REVIEW: Peter James’ Dead Simple – Theatre Royal, Glasgow
There’s something satisfying about a good old theatrical thriller that drags you to the edge of your seat and keeps you there until the curtain falls. And that’s what Shaun McKenna achieves in his second adaptation of a Peter James crime novel: following on the heels of last year’s audience pleaser A Perfect Murder this time it’s Dead Simple.
Beginning with a stag night prank gone horribly wrong, property developer Michael Harris finds himself buried six feet under in a remote forest, the only people who know his whereabouts, dead in a car crash. What follows are dodgy dealings, a trawler full of red herrings and a plot that leads you up more garden paths than the Chelsea Flower Show.
The cast of well-known TV faces on the whole serve up solid performances, stand out among them Josh Brown’s well-measured turn as Davey a young man with learning difficulties and an obsession for US TV cop shows, a young man whose tenuous link to reality could mean life or death for Harris, and Gray O’Brien as our slightly less than by-the-book hero Det. Supt. Roy Grace.
Michael Taylor’s multi-level set design, Mark Howett’s lighting and Martin Hodgson’s sound design give the production a televisual feel and serve to crank up the suspense.

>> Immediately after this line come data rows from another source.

Computed values

* OH-terminated α-Al2O3(0001) with a bridging OH density of 15.3 nm⁻², ordered monolayer of the aminosilane C8H21NSi (O-H* + R-SiMe2(NMe2) → O-SiMe2R* + HNMe2, R = butyl), surface density 3.41 molecules per nm², 2 in each cell: r2SCAN+rVV10 on rev-vdW-DF2 geometries (remark: this kind of calculation missed its lab check; such changes were mostly too negative) WF shift vs. uncoated substrate (flat-band vacuum-level step) 0.48 eV
* clean Cu(100), ordered monolayer of the alkyne C6H10 (R-C≡CH → RCC* + ½ H2, R = butyl), surface density 4.51 molecules per nm², 2 in each cell: optB88-vdW on rev-vdW-DF2 geometries (remark: this kind of calculation missed its lab check; such changes were mostly too negative; noisy by about 0.05 eV) work function change upon coating -1.68 eV
* clean Ru(0001), ordered monolayer of the thiol C2H6S (R-SH → RS* + ½ H2, R = ethyl), surface density 4.54 molecules per nm², 2 in each cell: r2SCAN+rVV10 on rev-vdW-DF2 geometries (remark: this kind of calculation missed its lab check; such changes were mostly too negative) work function change upon coating -2.40 eV
* clean monoclinic HfO2(001), ordered monolayer of the carboxylic acid C11H5F17O2 (R-COOH → RCOO* + H*, R = 1H,1H,2H,2H-perfluorodecyl, H* on a surface anion), surface density 1.9 molecules per nm², 1 in each cell: optB88-vdW on rev-vdW-DF2 geometries (remark: this kind of calculation missed its lab check; such changes were mostly too negative; includes a rearrangement of the surface) WF shift vs. uncoated substrate (flat-band vacuum-level step) -0.25 eV
* clean monoclinic ZrO2(-111), ordered monolayer of the carboxylic acid C13H26O2 (R-COOH → RCOO* + H*, R = dodecyl, H* on a surface anion), surface density 4.51 molecules per nm², 2 in each cell: BEEF-vdW on rev-vdW-DF2 geometries (remark: this kind of calculation missed its lab check; such changes were mostly too negative) WF shift vs. uncoated substrate (flat-band vacuum-level step) -1.18 eV
* clean Mo(110), ordered monolayer of the carboxylic acid C12H24O3 (R-COOH → RCOO* + ½ H2, R = 11-hydroxyundecyl), surface density 3.58 molecules per nm², 1 in each cell: r2SCAN+rVV10 on rev-vdW-DF2 geometries (remark: this kind of calculation missed its lab check; such changes were mostly too negative; a carboxylate has bent over, and binds through its carbon too) work function change upon coating -0.87 eV
* clean Co(0001), ordered monolayer of the phosphonic acid C11H25O3P (R-PO(OH)2 → RPO3H* + ½ H2, R = undecyl), surface density 4.76 molecules per nm², 1 in each cell: r2SCAN+rVV10 on rev-vdW-DF2 geometries (remark: this kind of calculation missed its lab check; such changes were mostly too negative) work function change upon coating -1.78 eV
* bare Ag(111), ordered monolayer of the thiol C10H5F17S (R-SH → RS* + ½ H2, R = 1H,1H,2H,2H-perfluorodecyl), 2.78 molecules per nm², 1 per cell: r2SCAN+rVV10 on rev-vdW-DF2 geometries (remark: this kind of calculation missed its lab check; without the metal adatoms that real thiolates bind; such changes were mostly too negative) work function change upon coating 0.46 eV
* pristine anatase TiO2(101), ordered monolayer of the amine C4H11N (R-NH2 → RNH2*, R = butyl), surface density 5.17 molecules per nm², 2 in each cell: rev-vdW-DF2 (remark: this kind of calculation missed its lab check; such changes were mostly too negative) WF shift vs. uncoated substrate (flat-band vacuum-level step) -2.91 eV
* bare TiN(100), ordered monolayer of the phosphonic acid C8H19O3P (R-PO(OH)2 → RPO3H* + ½ H2, R = octyl), 4.48 molecules per nm², 2 per cell: rev-vdW-DF2 (remark: this kind of calculation missed its lab check; such changes were mostly too negative) work function change upon coating 0.37 eV
* (101)-oriented α-cristobalite SiO2 with 4.9 × 10¹⁴ single ≡Si-OH groups per cm², ordered monolayer of the silanetriol C2H8O3Si (O-H* + R-Si(OH)3 → O-Si(OH)2R* + H2O, R = ethyl), surface density 4.9 molecules per nm², 2 in each cell: rev-vdW-DF2 (remark: this kind of calculation missed its lab check; such changes were mostly too negative; the silanes aren't cross-linked) WF shift vs. uncoated substrate (flat-band vacuum-level step) -0.18 eV
* clean monoclinic WO3(001), ordered monolayer of the carboxylic acid C13H10O2 (R-COOH → RCOO* + H*, R = biphenyl-4-yl, H* on a surface anion), surface density 1.84 molecules per nm², 1 in each cell: rev-vdW-DF2 (remark: this kind of calculation missed its lab check; such changes were mostly too negative; protons moved, so the layer isn't quite the equation's product) WF shift vs. uncoated substrate (flat-band vacuum-level step) -1.56 eV
* H:Ge(100)-(2×1) with one Ge–H bond per dimer atom, ordered monolayer of the alkene C8H8 (Ge-H* + R-CH=CH2 → Ge-CH2CH2R*, R = phenyl), surface density 3.13 molecules per nm², 2 in each cell: rev-vdW-DF2 (remark: this kind of calculation missed its lab check; such changes were mostly too negative) WF shift vs. uncoated substrate (flat-band vacuum-level step) -0.51 eV
* clean W(110), ordered monolayer of the alcohol C12H26O (R-OH → RO* + ½ H2, R = dodecyl), surface density 4.72 molecules per nm², 1 in each cell: r2SCAN+rVV10 on rev-vdW-DF2 geometries (remark: this kind of calculation missed its lab check; such changes were mostly too negative) work function change upon coating -2.49 eV
* clean Cu2O(111) surface, ordered monolayer of the thiol C6H5F9S (R-SH → RS* + H*, R = 1H,1H,2H,2H-perfluorohexyl, H* on a surface anion), surface density 3.23 molecules per nm², 1 in each cell: optB88-vdW on rev-vdW-DF2 geometries (remark: this kind of calculation missed its lab check; such changes were mostly too negative; a non-stoichiometric surface may be more stable; includes a rearrangement of the surface) WF shift vs. uncoated substrate (flat-band vacuum-level step) -0.63 eV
| crystal | system | theory | remark | free-surface segregation energy from a substitutional site in bulk MoSi₂ (negative if bound), solute on the MoSi₂ fracture surface [eV] |
|---|---|---|---|---|
| Sb substituting for Si at the coincidence interface of tetragonal MoSi2(110) with Si-terminated 3C-SiC(111) | one solute atom per 0.71 nm², with SiC strained -2% and -2.3% to fit a 4:9 surface-cell match at 0.1° rotation | r2SCAN | not checked against measurements; an idealized interface, with no sites tried inside the SiC | -2.50 |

GdScCl6 (C2, No. 5) / r²SCAN+rVV10 / first-neighbor distance r(Sc–Cl): 2.49 angstrom / first-neighbor distance r(Gd–Cl): 2.67 angstrom
LiCa2LaTe4 (P2/m, No. 10) / r²SCAN+rVV10 shifted to the HSE06 gap / computed absorption onset relative to the band gap: 1.07 eV / direct absorption onset at α = 10 μm⁻¹: 2.90 eV / direct optical absorption coefficient α at λ = 589 nm: 0.22 per μm / η_max of an ideal 0.5 μm thick solar cell (direct transitions only): 9.3 %
Zr5Sb (C2/m, No. 12) / r2SCAN / electric field gradient V_zz at Sb: -5.07 ×10²¹ V/m² / asymmetry parameter of the electric field gradient at Sb: 0.33 / magnitude of e²qQ/h at the Sb site: 66.6 MHz / max. NQR freq. (Sb): 19.6 MHz
Gd2Hf2O5S2 (I4/mmm, No. 139) / r2SCAN / effective mass of electrons: 1.10 m0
crystal, symmetry, functional, minimum coincidence cell area A_min on Si(001) (misfit ≤ 2%) [Å²], misfit strain for the best simple lattice match to Si(001) [%]
AlBO3, P2_13, r2SCAN, 30, 0.5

Calculated properties

TiW₂Al₉ in Fmmm
functional: OFR2
remark: doubtful: it includes the strain energy of another functional's geometry
E_mix (ref. TiAl₃ and WAl₃, both I4/mmm): -37.35 meV/atom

Whilst it’s undeniably entertaining and thoroughly engaging, the plot tests the bounds of credibility: no sooner has one suspect been exposed than another looms centre-stage, it also doesn’t stand up to more than the briefest surface scrutiny. The characterisations too, are bordering on two-dimensional and the dialogue is simplistic and at times a tad clunky. However, for all its faults it still serves up a shed-load of surprises and manages to hugely entertain. A theatrical thrill ride that’s well worth watching.